One thing that became abundantly clear in the wake of the financial crisis was that everything – and we do mean everything – was being manipulated by Wall Street’s biggest and most systemically important financial institutions.

First we learned that the most important benchmark rate on the planet was nothing more than a tool submitters used to inflate the value of their traders’ books, something we flagged way back in 2009.

Subsequently, all manner of rigging and fixing was discovered across markets from gold, to FX, to ISDA fix. Although chat logs clearly show that there are scores of people who should probably be in jail for conspiring to manipulate markets, the vast majority of those responsible got off scot-free with the notable exception of poor Tom Hayes who was sentenced to 14 years for allegedly serving as the ringleader of a group that colluded to fix LIBOR.

We even found out that banks were rigging the UST market by conspiring to keep the spread between the when issued price and the price at auction as wide as possible.

In short, if it can be manipulated, you can bet Wall Street is manipulating it – or at least they were, until they got caught.

In most cases, the fines leveled against the banks by regulators as punishment for the above are paltry and amount to slaps on the wrist, but when you’re facing a liquidity crunch, just about the last thing you need is to be forced into handing over a few more billion to the government. That’s precisely the situation facing Deutsche Bank, which late last month reported its first annual loss since the crisis along with abysmal quarterly results that have caused the market to question whether Europe’s largest lender may be in trouble.

The reason we bring all of this up is because on Wednesday, we found out that the EU Commission has opened a preliminary investigation into the $1.5 trillion SSA market.

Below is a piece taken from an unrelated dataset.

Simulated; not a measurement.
{"material": "amorphous SiO₂/largely crystalline HfO₂ with an oxide layer of 75% P and 25% Al", "family": "dipole layers between amorphous silica and largely crystalline hafnia", "design": {"dopant": "P", "codopant": "Al", "share": 25}, "added_cations_1e14_per_cm2": {"Al": 1.81, "P": 5.44}, "method": "Learned potentials made this structure. NEP89 quenched the two films, and PET-MAD relaxed them, and then, with every mass set to 25 u, melted the middle of the stack at 5000 K, held it at 3200 K for 4.5 ps, cooled it to 1400 K in 9 ps and then to 100 K, and relaxed it. r²SCAN at 500 eV (PAW, Γ point, dipole correction) then relaxed it for up to 12 steps, towards 0.12 eV/Å. Atoms tagged 0 stayed where the potentials put them, and those tagged 2 moved as one body. The undoped stacks' and crystalline oxides' values were calculated beforehand in the DFT code, with the same PAW files. A threshold shift is the vacuum step of a blank, which is the same stack with a layer of HfO₂, less this stack's. In trials with P alone, no chain of bonds joined the silica to the hafnia in 3 of 16 cells. The shift of such a cell is that of two separate faces with the oxide between them, and not of a bonded gate stack.", "check_against_measurements": "This method missed its check: for six elements, differences between mean shifts were 0.32 V off, where 0.25 was allowed and predicting no change gives 0.44. That supports a large change's direction, and not its size. The other quantities are unchecked. Measured with Al alone, in other stacks: +40 mV for each 10¹⁴/cm² (Suarez-Segovia et al., IEEE Electron Device Letters), and +0.12 V for 0.56 nm of its oxide (Zheng et al., IEEE Transactions on Electron Devices, 2022). No measured shift was compared for P.", "limits": "There is no silicon channel, gate metal or fixed charge, and the layer was put at the interface by hand. The potentials have no explicit long-range electrostatics. PET-MAD's energies favour large dipoles more than r²SCAN's do, so it probably exaggerates differences between layers. The slab's free faces can set its gap. The melt's height is fixed by an assumed volume for each oxide, which the added thickness mostly repeats.", "note": "This is one small glass. Its step scatters from glass to glass by 0.6 to 1.2 V, depending on the layer, so only the mean of many is a prediction. A state's shares are as the DFT code divides it among the atoms, and another division would give other shares.", "zero_of_the_shifts": "The blank only adds HfO₂ to HfO₂, which should shift nothing, yet its vacuum step lies 0.26 ± 0.05 V from that of the stack with no layer, for an unknown cause. So the zero of these shifts is unsure by about that much, and those from the blank were mostly more negative than the measured ones.", "threshold_shift_of_all_cells_V": {"mean": -0.291, "standard_error": 0.093, "cells": 126, "mean_from_the_stack_with_no_layer": -0.027}, "r2SCAN": {"vacuum_step_hafnia_less_silica_eV": 0.594, "slab_gap_eV": 3.443, "highest_filled_state_shares": {"O": 0.95, "Si": 0.0, "Hf": 0.05, "Al": 0.0, "P": 0.0}, "lowest_empty_state_shares": {"O": 0.65, "Si": 0.31, "Hf": 0.03, "Al": 0.0, "P": 0.01}, "threshold_shift_V": -2.114, "largest_force_left_eV_per_angstrom": 1.34, "dopants": {"Al": {"effective_coordination_number": 3.92, "oxygen_bond_angstrom": 1.748, "share_of_its_oxygens_on_Si": 0.12, "share_of_its_oxygens_on_Hf": 0.5}, "P": {"effective_coordination_number": 3.94, "oxygen_bond_angstrom": 1.531, "share_of_its_oxygens_on_Si": 0.09, "share_of_its_oxygens_on_Hf": 0.64}}, "Si_O_Si_bridges": 46, "oxygens_on_one_Si": 4, "O_O_bonds": 0}, "structure_from_the_learned_potentials": {"cell_angstrom": [10.5, 10.5, 30.0], "elements": "O Si O Si O O O Si O O Si Si O O Si Si O Si O Si O O O O O O Si O O Si Si O Si O O O O O O O O O Si O Si Si Si Si O O O O O O O O Si Si O O O O Si Si O O Si O O O O Si O O Hf O Hf O O O O O O O Hf Hf O Hf O O O O O O O O O O O Hf O Hf O O O Hf Hf O Hf O Hf O O O O Hf O O O O O Hf Hf Hf O Hf O Hf O O O O O Hf Hf O Hf Hf Hf O Hf O Hf O Al O P O O O O Al O O O O P O P P O O O P O O P O O O", "tags": "10011010111001110001011000111001110010000001100101111000100010110011111012112111111111122212211122222221211122212221212122211111222121122221112211111111111111111111111111", "positions_angstrom": [[5.839, 1.035, 12.475], [8.084, 5.656, 6.67], [2.458, 1.23, 7.866], [0.752, 1.503, 11.975], [4.189, 6.189, 9.994], [4.621, 7.228, 5.575], [2.514, 3.222, 9.876], [8.967, 0.831, 7.254], [4.193, 7.346, 12.292], [6.122, 8.386, 10.764], [2.865, 3.52, 11.417], [7.81, 8.662, 6.871], [7.625, 8.585, 8.504], [8.553, 6.645, 10.787], [3.264, 6.487, 11.288], [6.722, 9.346, 9.629], [8.011, 5.58, 8.298], [2.859, 3.557, 5.837], [8.404, 7.239, 6.343], [8.324, 6.346, 12.37], [5.014, 1.647, 7.312], [9.206, 7.333, 13.339], [9.504, 1.903, 11.597], [6.356, 9.006, 6.239], [0.539, 3.223, 8.034], [4.599, 8.04, 8.038], [5.756, 2.274, 11.431], [9.212, 4.193, 10.214], [6.763, 6.661, 12.661], [5.016, 5.669, 5.989], [3.93, 6.607, 8.464], [7.551, 0.076, 10.393], [1.25, 7.383, 9.299], [2.799, 5.066, 11.908], [9.648, 1.973, 6.305], [4.716, 5.544, 7.567], [1.195, 0.864, 10.523], [10.43, 6.488, 9.022], [6.643, 5.344, 5.905], [5.637, 10.237, 8.828], [2.336, 6.854, 8.222], [2.965, 3.714, 7.448], [6.07, 1.26, 8.459], [7.126, 3.132, 11.651], [5.738, 7.874, 12.271], [10.417, 3.417, 6.516], [4.815, 8.59, 6.509], [8.674, 0.269, 11.521], [9.85, 0.458, 8.548], [9.859, 9.822, 10.997], [8.147, 10.43, 12.969], [1.617, 2.832, 12.225], [1.904, 7.236, 10.795], [3.967, 4.629, 5.242], [7.546, 1.38, 7.812], [0.984, 8.976, 9.114], [6.589, 0.037, 13.558], [3.644, 0.997, 6.724], [3.87, 9.921, 6.294], [9.304, 4.615, 6.285], [4.35, 3.005, 11.783], [1.226, 3.705, 5.533], [9.067, 5.716, 9.543], [8.667, 3.54, 11.626], [8.76, 9.914, 6.466], [3.258, 1.998, 5.477], [0.262, 10.276, 9.695], [5.892, 9.08, 13.318], [5.769, 2.095, 9.816], [8.826, 4.818, 12.637], [0.762, 0.644, 13.299], [2.073, 2.758, 8.4], [10.168, 3.319, 18.482], [3.215, 9.093, 22.936], [6.78, 1.63, 20.37], [8.273, 5.388, 20.091], [1.463, 7.978, 23.222], [1.313, 7.628, 21.087], [3.139, 1.063, 18.316], [1.385, 2.167, 20.972], [0.653, 0.691, 18.443], [5.015, 2.632, 21.106], [8.492, 9.107, 16.938], [2.576, 6.522, 18.875], [3.206, 1.391, 20.529], [2.78, 5.631, 20.664], [6.248, 3.144, 18.946], [10.214, 0.066, 24.325], [8.462, 4.163, 24.751], [4.961, 4.162, 24.758], [1.714, 8.777, 18.078], [8.465, 1.357, 24.7], [1.465, 9.417, 24.748], [5.205, 8.017, 21.027], [5.896, 10.222, 17.754], [0.986, 4.989, 20.813], [10.212, 9.093, 22.935], [8.462, 9.415, 24.751], [4.963, 6.606, 24.701], [3.214, 5.313, 24.327], [10.21, 1.316, 22.74], [3.215, 0.062, 24.327], [1.46, 6.607, 24.694], [9.9, 10.296, 20.484], [1.459, 1.358, 24.697], [10.076, 1.679, 20.196], [9.954, 6.269, 20.683], [8.469, 2.506, 21.099], [6.713, 0.064, 24.327], [3.216, 3.843, 22.936], [8.461, 2.727, 23.225], [8.482, 7.689, 21.226], [6.709, 3.844, 22.937], [3.215, 1.316, 22.745], [4.964, 9.414, 24.754], [2.201, 5.592, 15.374], [6.708, 6.567, 22.745], [5.221, 0.307, 20.298], [6.711, 9.095, 22.935], [2.468, 10.102, 20.467], [10.213, 6.565, 22.74], [8.462, 7.978, 23.224], [6.712, 5.312, 24.329], [0.846, 9.151, 19.88], [5.074, 5.468, 20.439], [6.77, 3.967, 17.144], [6.917, 7.788, 18.938], [5.33, 9.073, 19.275], [1.466, 4.165, 24.75], [3.214, 6.566, 22.743], [4.966, 1.357, 24.703], [3.179, 3.796, 19.789], [8.464, 6.604, 24.695], [8.56, 7.339, 17.715], [6.785, 6.619, 20.664], [10.214, 3.841, 22.935], [4.963, 7.976, 23.226], [1.465, 2.727, 23.223], [10.214, 5.313, 24.324], [10.066, 7.434, 19.0], [7.52, 0.267, 17.004], [8.758, 2.649, 13.969], [4.962, 2.726, 23.227], [6.712, 1.318, 22.743], [4.9, 3.88, 19.83], [5.914, 3.855, 15.178], [4.59, 4.492, 15.597], [0.871, 6.435, 14.144], [9.687, 0.929, 15.633], [8.024, 1.047, 18.915], [2.456, 7.182, 16.437], [0.555, 0.004, 14.92], [6.704, 0.41, 15.084], [1.65, 2.562, 17.112], [1.122, 4.922, 17.002], [4.13, 8.188, 17.958], [10.204, 7.385, 14.555], [7.975, 2.424, 16.429], [9.104, 2.335, 15.352], [0.482, 3.577, 17.264], [0.219, 8.815, 14.646], [4.241, 5.877, 15.007], [1.797, 0.308, 16.181], [2.716, 7.664, 17.868], [4.808, 4.608, 17.15], [3.248, 3.768, 15.308], [1.844, 1.029, 17.543], [9.581, 6.898, 15.829], [10.166, 3.406, 15.884], [7.714, 5.573, 17.209]]}, "structure_after_r2SCAN": {"cell_angstrom": [10.5, 10.5, 30.0], "elements": "O Si O Si O O O Si O O Si Si O O Si Si O Si O Si O O O O O O Si O O Si Si O Si O O O O O O O O O Si O Si Si Si Si O O O O O O O O Si Si O O O O Si Si O O Si O O O O Si O O Hf O Hf O O O O O O O Hf Hf O Hf O O O O O O O O O O O Hf O Hf O O O Hf Hf O Hf O Hf O O O O Hf O O O O O Hf Hf Hf O Hf O Hf O O O O O Hf Hf O Hf Hf Hf O Hf O Hf O Al O P O O O O Al O O O O P O P P O O O P O O P O O O", "tags": "10011010111001110001011000111001110010000001100101111000100010110011111012112111111111122212211122222221211122212221212122211111222121122221112211111111111111111111111111", "positions_angstrom": [[5.773, 1.152, 12.308], [8.084, 5.656, 6.67], [2.458, 1.23, 7.866], [0.729, 1.535, 11.717], [4.144, 6.172, 10.004], [4.621, 7.228, 5.575], [2.531, 3.331, 9.835], [8.967, 0.831, 7.254], [4.044, 7.508, 12.239], [5.985, 8.436, 10.706], [2.823, 3.607, 11.394], [7.81, 8.662, 6.871], [7.625, 8.585, 8.504], [8.424, 6.776, 10.719], [3.203, 6.564, 11.258], [6.715, 9.344, 9.619], [8.011, 5.58, 8.298], [2.859, 3.557, 5.837], [8.404, 7.239, 6.343], [8.175, 6.64, 12.325], [5.014, 1.647, 7.312], [9.103, 7.704, 13.143], [9.574, 1.703, 11.306], [6.356, 9.006, 6.239], [0.539, 3.223, 8.034], [4.599, 8.04, 8.038], [5.765, 2.454, 11.366], [9.221, 4.349, 10.458], [6.627, 6.891, 12.649], [5.016, 5.669, 5.989], [3.93, 6.607, 8.464], [7.569, 0.029, 10.347], [1.231, 7.398, 9.271], [2.7, 5.17, 11.967], [9.648, 1.973, 6.305], [4.716, 5.544, 7.567], [1.274, 0.883, 10.311], [10.43, 6.488, 9.022], [6.643, 5.344, 5.905], [5.637, 10.237, 8.828], [2.336, 6.854, 8.222], [2.965, 3.714, 7.448], [6.07, 1.26, 8.459], [7.096, 3.309, 11.73], [5.585, 8.052, 12.239], [10.417, 3.417, 6.516], [4.815, 8.59, 6.509], [8.742, 0.236, 11.426], [9.85, 0.458, 8.548], [9.893, 9.711, 10.938], [8.098, 10.54, 12.874], [1.543, 2.893, 12.082], [1.845, 7.257, 10.766], [3.967, 4.629, 5.242], [7.546, 1.38, 7.812], [0.984, 8.976, 9.114], [6.525, 0.204, 13.396], [3.644, 0.997, 6.724], [3.87, 9.921, 6.294], [9.304, 4.615, 6.285], [4.359, 3.208, 11.689], [1.226, 3.705, 5.533], [9.044, 5.771, 9.586], [8.586, 3.845, 11.913], [8.76, 9.914, 6.466], [3.258, 1.998, 5.477], [0.268, 10.267, 9.664], [5.743, 9.288, 13.24], [5.842, 2.19, 9.768], [8.597, 5.167, 12.807], [0.913, 0.601, 12.957], [2.073, 2.758, 8.4], [10.319, 3.638, 17.788], [3.189, 9.169, 22.18], [6.766, 1.618, 19.505], [8.321, 5.879, 18.966], [1.436, 8.055, 22.465], [1.284, 7.835, 20.304], [3.449, 1.331, 17.678], [1.505, 2.216, 20.246], [0.935, 0.888, 17.836], [4.967, 2.7, 20.268], [8.416, 9.231, 16.406], [2.867, 7.022, 18.079], [3.325, 1.282, 19.908], [2.871, 5.912, 19.816], [6.318, 3.239, 18.205], [10.187, 0.142, 23.568], [8.436, 4.24, 23.994], [4.935, 4.239, 24.002], [1.681, 8.914, 17.008], [8.438, 1.434, 23.943], [1.439, 9.494, 23.992], [5.038, 8.01, 20.326], [6.286, 10.72, 17.854], [1.058, 5.256, 19.975], [10.186, 9.17, 22.179], [8.435, 9.492, 23.994], [4.936, 6.682, 23.944], [3.188, 5.389, 23.57], [10.184, 1.392, 21.983], [3.189, 0.139, 23.571], [1.434, 6.683, 23.937], [10.08, 10.323, 19.716], [1.433, 1.435, 23.94], [10.092, 1.735, 19.62], [10.051, 6.541, 19.893], [8.388, 2.551, 20.373], [6.687, 0.14, 23.57], [3.189, 3.92, 22.179], [8.435, 2.804, 22.468], [8.452, 7.805, 20.46], [6.683, 3.92, 22.181], [3.188, 1.393, 21.988], [4.937, 9.49, 23.997], [2.309, 5.68, 14.548], [6.681, 6.643, 21.988], [5.166, 0.319, 20.029], [6.684, 9.171, 22.178], [2.881, 9.905, 19.388], [10.186, 6.642, 21.984], [8.435, 8.055, 22.468], [6.685, 5.388, 23.572], [0.961, 9.25, 18.9], [5.207, 5.51, 19.668], [6.782, 4.137, 16.419], [6.665, 8.03, 18.274], [5.042, 9.303, 18.785], [1.439, 4.241, 23.994], [3.188, 6.643, 21.986], [4.94, 1.433, 23.946], [3.177, 4.185, 18.913], [8.438, 6.681, 23.938], [8.395, 7.384, 17.198], [6.73, 6.806, 19.886], [10.188, 3.918, 22.179], [4.937, 8.052, 22.469], [1.438, 2.804, 22.467], [10.188, 5.389, 23.567], [10.143, 7.736, 18.254], [7.748, 0.485, 16.595], [9.163, 2.956, 13.304], [4.936, 2.802, 22.471], [6.685, 1.394, 21.986], [4.883, 3.957, 19.022], [5.905, 3.72, 14.506], [4.583, 4.373, 14.892], [0.777, 6.643, 13.652], [9.806, 1.181, 15.062], [8.482, 1.406, 18.205], [2.746, 7.317, 15.514], [0.725, 0.107, 14.585], [6.6, 0.693, 14.893], [1.917, 2.856, 16.631], [1.384, 5.195, 16.318], [4.188, 8.773, 16.939], [10.197, 7.561, 14.261], [8.192, 2.831, 15.668], [9.389, 2.622, 14.778], [0.755, 3.865, 16.675], [0.236, 8.96, 14.467], [4.371, 5.765, 14.282], [2.055, 0.645, 15.59], [2.889, 7.996, 16.872], [4.763, 4.514, 16.437], [3.217, 3.741, 14.568], [2.121, 1.321, 16.968], [9.613, 6.933, 15.488], [10.529, 3.592, 15.211], [7.38, 5.886, 16.369]]}, "run_times": ["melt and quench of 2 cells with the learned potential PET-MAD, 64 runs (170 atoms): 2,314 to 6,516 s each on 4 vCPUs (AMD EPYC, Intel Xeon).", "r²SCAN relaxation, 128 runs (170 atoms): 113 to 1,440 s each on 16 vCPUs (AMD EPYC, Intel Xeon).", "HSE06 single point, 3 runs (170 atoms): 576 to 967 s each on 16 vCPUs (AMD EPYC, Intel Xeon)."]}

The commission’s powerful competition department has sent questionnaires to a number of market participants as part of an early-stage probe into possible manipulation of the price of supranational, subsovereign and agency debt,” FT reports. “This market covers a diverse range of debt issuers including organisations such as the European Bank for Reconstruction and Development and regional borrowers like Germany’s Länder. A common feature is that the bonds often have a form of implicit or explicit state guarantee.”